:: Problem description ::
List the four numbered section headings in the PO terms, in order and with their numbers.

--- Passage for review Enclosed Below ---

16. DISPUTE RESOLUTION

The parties shall attempt in good faith to resolve disputes through direct negotiation within twenty (20) business days of written notice of dispute. If unresolved, disputes shall be submitted to binding arbitration under the Commercial Arbitration Rules of the American Arbitration Association (AAA), with a single arbitrator, conducted in Montclair, NJ. Judgment on the award may be entered in any court of competent jurisdiction. Notwithstanding the foregoing, either party may seek emergency injunctive relief in court without waiving the right to arbitrate. The prevailing party is entitled to reasonable attorneys' fees and costs.

17. GOVERNING LAW

This PO is governed by the laws of the State of New Jersey, without regard to conflict-of-law principles. The United Nations Convention on Contracts for the International Sale of Goods (CISG) is expressly excluded. Any permitted court proceedings shall be brought exclusively in the state or federal courts located in Essex County, New Jersey, and both parties consent to such jurisdiction and venue.

18. ANTI-CORRUPTION

Vendor represents and warrants that it has not made, offered, or authorized, and will not make, offer, or authorize, any payment, gift, or other benefit to any government official, political party, or any person acting on Buyer's behalf in connection with this PO, in violation of any applicable anti-bribery or anti-corruption law. Vendor shall maintain accurate books and records with respect to this PO. Breach of this provision entitles Buyer to terminate immediately and seek full indemnification.

19. ASSIGNMENT & SUBCONTRACTING

Vendor may not assign this PO or subcontract a material portion of the work without Buyer's prior written consent. Any attempted assignment without consent is void. Buyer may assign this PO to any affiliate or successor without Vendor's consent. Vendor remains liable for the acts and omissions of approved subcontractors as if performed by Vendor directly.

--- End of Enclosed Passage for review ---
--- The data Enclosed Below ---

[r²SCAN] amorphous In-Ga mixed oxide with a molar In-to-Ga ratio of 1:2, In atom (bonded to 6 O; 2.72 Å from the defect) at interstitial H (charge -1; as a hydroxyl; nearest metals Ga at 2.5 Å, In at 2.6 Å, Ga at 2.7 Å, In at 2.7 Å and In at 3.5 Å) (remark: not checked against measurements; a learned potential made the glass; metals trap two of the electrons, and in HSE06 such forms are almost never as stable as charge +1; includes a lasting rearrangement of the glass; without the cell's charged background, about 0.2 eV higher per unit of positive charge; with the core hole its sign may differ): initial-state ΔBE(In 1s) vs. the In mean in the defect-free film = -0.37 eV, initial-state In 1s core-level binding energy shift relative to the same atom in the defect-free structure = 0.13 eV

--- End of Enclosed The data ---

:: Response to this exercise ::
16. DISPUTE RESOLUTION
17. GOVERNING LAW
18. ANTI-CORRUPTION
19. ASSIGNMENT & SUBCONTRACTING